ABOUT THIS TASK: According to the excerpt on military quotas and the B-52 wing in Thailand, how many bombs that had evaded detection did the sonar find?

EXCERPT:
Conversely, if they'd had conscript armies, filled with disgruntled and disaffected troops, led by untrained and incompetent officers - "90-day wonders" - in Iraq, many unsure of their cause, then the Internet would have meant the US would not have had the will to fight as long as we have done. Cannon-Fodder is no longer an option, when the soldiers can write their own blogs, and tell it like it is.
Regards, AEB
An example, a wing of B-52's based on the coast in Thailand were given a "norm" of bomb tonnage to drop per month, regardless of circumstances. The bombs had to be dropped, or the Commanders would have been relieved, and more compliant (and less competent) replacements installed. The numbers had to add up. So at the end of the month, B-52s would take off, and while still in the circuit go a little way out to sea, drop their loads, return, refuel, re-arm, and continue until they'd "fulfilled their quota", just as if they'd been in the Soviet Air Force. Tonnage and sorties up, maintenance requirements down (due to the short trips, basically "touch-and-go's"), medals and commendations all round.
Oh well, it gave the Royal Thai Navy an excellent mine-disposal exercise area (which is where I came in, two decades later. Out of 12 exercise mines, our sonar found 14 - including 2 bombs which had evaded detection for all those years.)
I cannot imagine anything like this happening in any of the Coalition armed forces today. But that's why the US military has an almost superstitious fear of performance metrics like "body counts". Never again.
Readers should feel free to correct my errors, either by e-mail or in the comments section. It's a complex and painful subject, and I'm bound to have been unjust or just plain wrong in places. There was so much heroism and self-sacrifice, so much incompetence and duplicity in that costly and mismanaged war.

COLLECTED DATA:
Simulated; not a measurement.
{"formula": "TaNi3", "space_group": "P2_1/m", "property": "relaxed structure and ground state", "method": {"name": "rev-vdW-DF2", "program": "VASP 6.6.1", "in_general": "The crystal is relaxed with density functional theory in VASP, a plane-wave PAW code, using rev-vdW-DF2, a nonlocal van der Waals functional, with spin. DFT starts from a learned potential's guess (PET-MAD or PET-OMat) where that lies near the starting structure, and from the starting structure too where the guess goes far. A few collinear magnetic orders are tried wherever a moment survives, and the relaxation keeps the starting symmetry unless such an order lowers it. All this is at 0 K, for perfectly ordered crystals, without zero-point energy, spin–orbit coupling or a Hubbard U. VASP gives the energies, forces and stresses, and our own optimiser moves the atoms and the cell, with the stress corrected for the finite cutoff."}, "structure": {"cell": {"a": 4.519, "b": 5.096, "c": 8.6, "beta": 100.78}, "sites": [["Ta", "2e", 0.1127, 0.25, 0.3779], ["Ta", "2e", 0.29, 0.25, 0.8727], ["Ni", "2e", 0.701, 0.25, 0.1267], ["Ni", "2e", 0.868, 0.25, 0.6242], ["Ni", "4f", 0.2052, 0.0012, 0.1232], ["Ni", "4f", 0.3856, 0.5022, 0.6266]], "relaxed_in": "rev-vdW-DF2", "starting_structure": "a calculated one from the Materials Project", "before_relaxation": {"space_group": "P2_1/m", "cell": {"a": 4.5, "b": 5.078, "c": 8.564, "beta": 100.88}, "sites": [["Ta", "2e", 0.1125, 0.25, 0.3782], ["Ta", "2e", 0.2895, 0.25, 0.8725], ["Ni", "2e", 0.7021, 0.25, 0.1266], ["Ni", "2e", 0.8658, 0.25, 0.6238], ["Ni", "4f", 0.2058, 0.0013, 0.1232], ["Ni", "4f", 0.3859, 0.5026, 0.6267]]}}, "values": {"volume_Å3_per_atom": 12.16, "density_g_per_cm3": 12.19, "formation_energy_eV_per_atom": -0.383, "band_gap_eV": 0.0, "magnetic_order": "none"}, "notes_on_the_results": {"notes": ["Relaxed TaNi₃: space group P2_1/m, 16 atoms in the primitive cell, 12.16 Å³ per atom, 12.19 g/cm³", "Neighbours: Ta1 has 12 Ni at 2.55 to 2.63 Å [anticuboctahedron]. Ta2 has 12 Ni at 2.55 to 2.61 Å [cuboctahedron]. Ni1 has 4 Ta (2 at 2.55, 1 at 2.57 and 1 at 2.59 Å) and 8 Ni at 2.56 to 2.61 Å [cuboctahedron]. Ni2 has 8 Ni at 2.53 to 2.67 Å and 4 Ta (2 at 2.55, 1 at 2.57 and 1 at 2.58 Å) [anticuboctahedron]. Ni3 has 8 Ni at 2.54 to 2.61 Å and 4 Ta at 2.58 to 2.63 Å [cuboctahedron]. Ni4 has 8 Ni at 2.53 to 2.67 Å and 4 Ta (2 at 2.58 and 2 at 2.60 Å) [anticuboctahedron]. The shortest Ta–Ta distance is 3.57 Å.", "Formation energy: −0.383 eV per atom, from bcc Ta (space group Im-3m) and ferromagnetic fcc Ni (space group Fm-3m).", "Magnetism: no moments. No lower state came from starting with parallel spins.", "Band gap (rev-vdW-DF2): none, so it is a metal. The density of states at the Fermi level, averaged over about 0.1 eV, is 0.49 per eV per atom."]}, "run_times": {"this_calculation": ["VASP, rev-vdW-DF2 single point, 5 runs (16 atoms): from 2.6 min (120 k-points, light settings) to 6.1 min (270 k-points) on 32 vCPUs, summing to 22 min.", "The learned potential PET-OMat, finite-difference Hessian to precondition DFT's relaxation, 2 runs (16 atoms): 10 s each on 4 vCPUs (AMD EPYC).", "VASP, rev-vdW-DF2 relaxation, 2 runs (16 atoms): 57 min (108 k-points, 8 steps) and 74 min (270 k-points, 11 steps) on 32 vCPUs.", "VASP, rev-vdW-DF2 single point with band energies (16 atoms, 240 k-points, bands at 184 k-points): 17 min on 32 vCPUs (Intel Xeon).", "Together these used 91 vCPU-hours."]}}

ANSWER FOR THIS EXERCISE: Two bombs.